Here's how stocks could react to the looming April jobs report
NYSE
- Markets are bracing for a key labor-market update on Friday.
- Options data implies a move of as much as 1.3% in the S&P 500 following the April jobs report.
- Strong hiring has both positive and negative implications for the stock market.
The April jobs report could jolt the stock market on Friday.
Wall Street is eyeing the potential for a big swing in the S&P 500 in the wake of the latest job market update, which will shed light on how well the economy is holding up and have implications for rate cuts later in the year.
Markets expect nonfarm payroll data to show the US added 60,000 jobs last month, down from 178,000 jobs added in March. The unemployment rate, which has crept higher but remained near a historic low in the past year, is expected to hold steady at 4.3%.
Options data shows that investors see as much as a 1.3% swing in stocks on Friday, according to strategists on JPMorgan's Market Intelligence team.
If the data shows the economy added more than 125,000 jobs for the month, the bank said it was expecting the S&P 500 to gain or shed 1%, indicating how a strong job market is both a win and a loss for investors. On the one hand, it signals that the labor market is still holding up, despite ongoing uncertainty stemming from the war in Iran.
On the other hand, it signals that the Fed may not have room to cut interest rates as much as investors are hoping, especially given ongoing concerns about inflation.
If the economy were to add fewer than 5,000 jobs for the month, the S&P 500 could decline 0.5% to 1%, the bank said, pointing to concerns that the economy is weakening.
Bank of America wrote on Thursday that it expects the economy to have added a "solid" 80,000 jobs in April while the unemployment rate held steady, which would make the job market "comfortably above breakeven."
"A 4.3% or lower u-rate would leave the Fed comfortably on hold in the near term amid rising inflation risks," analysts added.
The focus on the job market has intensified amid the Iran war. Investors are hoping that jobs growth will land in a sweet spot to allow more monetary easing without suggesting the US economy is on the path to a recession.

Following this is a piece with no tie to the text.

at r²SCAN's lattice, with the valence edge raised as spin–orbit coupling raises r²SCAN's. The code is our DFT code, but for the channel's lattice and spin–orbit shift and the glass's ε∞, which are VASP's.", "check_against_measurements": {"summary": "This method failed its check, against internal photoemission from one group on 12 channels and photoemission from seven groups on silicon. Between channels, a change in the insulator's conduction edge over the channel's valence edge was 0.68 eV off (root mean square), where 0.5 was allowed and predicting no change gives 0.70. A change of insulator was 0.69 eV off for electrons, against 0.64, and 0.87 for holes, against 0.92. Without silica, both were about twice as far off as predicting no change. Against internal photoemission, the conduction edges of insulators other than silica lay 0.5 eV too low on silicon, on average, and 0.5 eV too high on germanium. Barriers for holes were 0.7 eV too high on average, and Al₂O₃'s and HfO₂'s on silicon 0.9 to 2.3 eV too high. Nine of the alloy channels weren't compared, SiGe among them. The channel's gap, which the barrier for electrons subtracts, is unchecked, as are the density, the permittivity and the bonds.", "properties": {}}, "caveats": ["The potential feels no long-range field, and it sets where the ions near the interface end up, and so the interface's dipole. Melting eight pairs again in r²SCAN moved their mean barriers by up to 0.7 eV, and the standard errors leave that out.", "A stack has a gap if r²SCAN gives it over 0.3 eV at its one k-point. The others are averaged in, and the mean is unsound if they are the majority.", "By our own rule, a cell is partly crystallised if its cations' strongest Bragg peak is over half a perfect crystal's. Glassy ones have 0.15 to 0.4 of it, and some lie between.", "The hybrid's gaps of these glasses can miss those of real films by about 2 eV either way. Silica's is 9.9 eV against a measured 8.9 (Afanas'ev and Stesmans, 2000)."], "against_photoemission": "This very pair wasn't compared. In the check's SiO₂ on Si, the insulator's conduction edge over the channel's valence edge is 0.11 eV below the median of 3 series of measurements (whose values span 0.2 eV), and the barrier for holes is 1.13 eV above the median of 5 series of measurements (whose values span 0.5 eV). This design may miss by another amount.", "this_stack": {"electron_barrier_ev": 4.14, "hole_barrier_ev": 4.034, "r2scan_gap_at_one_k_point_ev": 0.016}, "mean_of_all_stacks": {"electron_barrier_ev": 3.11, "hole_barrier_ev": 5.065, "percent_with_a_gap": 80.0}, "partly_crystallised": false, "strongest_bragg_peak_of_the_cations": 0.249, "mean_atom_of_the_channel_faces": {"bonds_to_insulator_anions": 1.875, "bonds_to_insulator_cations": 0.0, "bonds_along_the_face": 0.125, "share_with_under_four_bonds": 0.0}, "largest_force_left_ev_angstrom": 0.104, "quench_ps": 14.1, "structure_from_learned_potential": {"lattice_angstrom": [[10.88, 0.0, 0.0], [0.0, 10.88, 0.0], [0.0, 0.0, 31.575]], "sites_fractional": [["Si", 0.9681, 0.9842, 0.4311], ["Si", 0.2878, 0.2528, 0.4359], ["Si", 0.0456, 0.5505, 0.4454], ["Si", 0.2449, 0.7504, 0.422], ["Si", 0.4524, 0.9488, 0.428], ["Si", 0.731, 0.2747, 0.4347], ["Si", 0.4791, 0.4713, 0.4285], ["Si", 0.7618, 0.7754, 0.4324], ["Si", 0.1282, 0.3765, 0.3998], ["Si", 0.3724, 0.1142, 0.3863], ["Si", 0.1129, 0.8811, 0.3858], ["Si", 0.3743, 0.6178, 0.3861], ["Si", 0.6174, 0.3745, 0.383], ["Si", 0.865, 0.1384, 0.3931], ["Si", 0.6191, 0.8709, 0.3879], ["Si", 0.8817, 0.6265, 0.3951], ["Si", 0.0014, 0.2558, 0.35], ["Si", 0.2436, 0.9992, 0.3433], ["Si", 0.9947, 0.7461, 0.3451], ["Si", 0.2444, 0.4917, 0.3466], ["Si", 0.4963, 0.2425, 0.3432], ["Si", 0.7459, 0.0058, 0.347], ["Si", 0.4997, 0.7454, 0.344], ["Si", 0.7553, 0.5037, 0.3469], ["Si", 0.125, 0.125, 0.3015], ["Si", 0.375, 0.375, 0.3015], ["Si", 0.125, 0.625, 0.3015], ["Si", 0.375, 0.875, 0.3015], ["Si", 0.625, 0.125, 0.3015], ["Si", 0.875, 0.375, 0.3015], ["Si", 0.625, 0.625, 0.3015], ["Si", 0.875, 0.875, 0.3015], ["Si", 0.0, 0.0, 0.2584], ["Si", 0.25, 0.25, 0.2584], ["Si", 0.0, 0.5, 0.2584], ["Si", 0.25, 0.75, 0.2584], ["Si", 0.5, 0.0, 0.2584], ["Si", 0.75, 0.25, 0.2584], ["Si", 0.5, 0.5, 0.2584], ["Si", 0.75, 0.75, 0.2584], ["Si", 0.125, 0.375, 0.2154], ["Si", 0.375, 0.125, 0.2154], ["Si", 0.125, 0.875, 0.2154], ["Si", 0.375, 0.625, 0.2154], ["Si", 0.625, 0.375, 0.2154], ["Si", 0.875, 0.125, 0.2154], ["Si", 0.625, 0.875, 0.2154], ["Si", 0.875, 0.625, 0.2154], ["Si", 0.0, 0.25, 0.1723], ["Si", 0.25, 0.0, 0.1723], ["Si", 0.0, 0.75, 0.1723], ["Si", 0.25, 0.5, 0.1723], ["Si", 0.5, 0.25, 0.1723], ["Si", 0.75, 0.0, 0.1723], ["Si", 0.5, 0.75, 0.1723], ["Si", 0.75, 0.5, 0.1723], ["Si", 0.125, 0.125, 0.1292], ["Si", 0.375, 0.375, 0.1292], ["Si", 0.125, 0.625, 0.1292], ["Si", 0.375, 0.875, 0.1292], ["Si", 0.625, 0.125, 0.1292], ["Si", 0.875, 0.375, 0.1292], ["Si", 0.625, 0.625, 0.1292], ["Si", 0.875, 0.875, 0.1292], ["Si", 0.0006, 0.9977, 0.0824], ["Si", 0.2459, 0.2585, 0.0879], ["Si", 0.9932, 0.5044, 0.086], ["Si", 0.2508, 0.7532, 0.0875], ["Si", 0.5001, 0.0003, 0.0884], ["Si", 0.7533, 0.2504, 0.0843], ["Si", 0.5017, 0.4942, 0.0874], ["Si", 0.7585, 0.7505, 0.0852], ["Si", 0.12, 0.383, 0.0444], ["Si", 0.3831, 0.1389, 0.0501], ["Si", 0.1424, 0.877, 0.0397], ["Si", 0.3723, 0.6207, 0.0481], ["Si", 0.6313, 0.3819, 0.0424], ["Si", 0.8745, 0.1273, 0.0378], ["Si", 0.6316, 0.8833, 0.0466], ["Si", 0.8839, 0.6304, 0.0381], ["Si", 0.0293, 0.2352, 0.9987], ["Si", 0.255, 0.0403, 0.0035], ["Si", 0.0609, 0.714, 0.9981], ["Si", 0.2149, 0.5401, 0.0043], ["Si", 0.5149, 0.2406, 0.0023], ["Si", 0.7164, 0.027, 0.9972], ["Si", 0.5208, 0.7317, 0.0121], ["Si", 0.7293, 0.5265, 0.9961], ["O", 0.3519, 0.0392, 0.9634], ["O", 0.002, 0.286, 0.9516], ["O", 0.7785, 0.5054, 0.7206], ["O", 0.1763, 0.0056, 0.9159], ["Be", 0.5024, 0.4006, 0.5618], ["O", 0.8682, 0.8783, 0.4432], ["O", 0.4482, 0.5977, 0.8374], ["Be", 0.7468, 0.1073, 0.5882], ["O", 0.4819, 0.8425, 0.7374], ["O", 0.4078, 0.975, 0.8018], ["O", 0.4159, 0.6444, 0.9166], ["O", 0.6117, 0.5231, 0.8982], ["Be", 0.6511, 0.9665, 0.6313], ["O", 0.3318, 0.6629, 0.7664], ["O", 0.4878, 0.3146, 0.6047], ["Si", 0.05, 0.4882, 0.5432], ["Be", 0.4672, 0.6923, 0.7453], ["Si", 0.0018, 0.2254, 0.5769], ["O", 0.7565, 0.9598, 0.9541], ["O", 0.2069, 0.5754, 0.8338], ["O", 0.1542, 0.6576, 0.4499], ["Si", 0.2701, 0.987, 0.6373], ["Si", 0.3236, 0.009, 0.9137], ["O", 0.5599, 0.5131, 0.4693], ["O", 0.3375, 0.203, 0.8013], ["O", 0.9801, 0.8757, 0.6861], ["Si", 0.331, 0.3646, 0.9343], ["O", 0.7724, 0.9708, 0.6058], ["Si", 0.4352, 0.3151, 0.7906], ["Si", 0.3319, 0.5971, 0.6642], ["O", 0.0694, 0.0299, 0.7429], ["Be", 0.504, 0.1889, 0.7201], ["O", 0.8848, 0.0001, 0.8051], ["Si", 0.0742, 0.5362, 0.8525], ["O", 0.4343, 0.6981, 0.6813], ["O", 0.4785, 0.1687, 0.5323], ["O", 0.8379, 0.7709, 0.9116], ["Si", 0.9838, 0.7745, 0.9031], ["O", 0.5945, 0.6415, 0.7464], ["O", 0.6017, 0.0979, 0.6166], ["O", 0.7224, 0.1389, 0.5423], ["Si", 0.4772, 0.5415, 0.8844], ["Si", 0.9145, 0.6278, 0.6209], ["Si", 0.0158, 0.9818, 0.5244], ["Be", 0.2009, 0.6609, 0.7364], ["Si", 0.0373, 0.0085, 0.6942], ["Si", 0.9353, 0.2289, 0.6497], ["O", 0.2332, 0.8883, 0.6019], ["O", 0.7095, 0.3062, 0.8886], ["O", 0.8352, 0.5124, 0.8751], ["O", 0.0636, 0.2541, 0.6234], ["Be", 0.7347, 0.4473, 0.9039], ["O", 0.8844, 0.7612, 0.6025], ["Si", 0.0916, 0.0264, 0.8744], ["Si", 0.8373, 0.499, 0.8252], ["O", 0.9353, 0.1119, 0.6797], ["Si", 0.6816, 0.2892, 0.8396], ["O", 0.3827, 0.3664, 0.4469], ["O", 0.6387, 0.1972, 0.4663], ["O", 0.3865, 0.422, 0.8924], ["O", 0.0761, 0.7201, 0.7419], ["O", 0.0841, 0.4163, 0.8842], ["O", 0.8787, 0.3439, 0.6733], ["O", 0.3745, 0.8755, 0.9018], ["O", 0.4944, 0.3028, 0.7445], ["Si", 0.251, 0.8643, 0.5515], ["Si", 0.3235, 0.0762, 0.8258], ["O", 0.3092, 0.7299, 0.5436], ["O", 0.225, 0.2648, 0.9236], ["O", 0.3304, 0.9793, 0.5345], ["O", 0.2853, 0.168, 0.4802], ["O", 0.9875, 0.5554, 0.5833], ["Si", 0.9699, 0.7382, 0.7072], ["O", 0.1961, 0.5114, 0.5477], ["Si", 0.4738, 0.1671, 0.6213], ["O", 0.1356, 0.1289, 0.9971], ["O", 0.6469, 0.931, 0.7938], ["O", 0.2667, 0.4728, 0.9625], ["Si", 0.3107, 0.5931, 0.5656], ["O", 0.1771, 0.0288, 0.8312], ["Si", 0.5046, 0.3674, 0.6563], ["O", 0.5977, 0.876, 0.6606], ["O", 0.3455, 0.8472, 0.4435], ["O", 0.6228, 0.6349, 0.9942], ["Si", 0.7772, 0.4531, 0.674], ["Si", 0.4623, 0.7797, 0.9251], ["Si", 0.5215, 0.9606, 0.7684], ["O", 0.6032, 0.8089, 0.9148], ["O", 0.0431, 0.7726, 0.9513], ["O", 0.3693, 0.0955, 0.8753], ["O", 0.7756, 0.4597, 0.956], ["O", 0.1191, 0.8758, 0.5289], ["O", 0.7282, 0.565, 0.5284], ["Si", 0.3324, 0.5681, 0.8072], ["Si", 0.6186, 0.2049, 0.517], ["O", 0.5375, 0.3229, 0.8274], ["Si", 0.387, 0.0814, 0.5041], ["O", 0.041, 0.6595, 0.8796], ["O", 0.0365, 0.1654, 0.8803], ["O", 0.47, 0.224,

Job market data, though, has been mixed. Employers announced 83,387 layoffs in April, a 38% surge compared to the same month last year, according to the consultancy Challenger, Gray & Christmas.
Private payrolls grew by 109,000 in April, beating expectations, according to the ADP.
"The labor market has been showing some signs of stabilization, so Friday's report will be closely watched to see if last month's strong report was a one off or the start of a trend," Cooper Howard, the director of fixed income research and strategy at the Schwab Center for Financial Research, wrote in a note.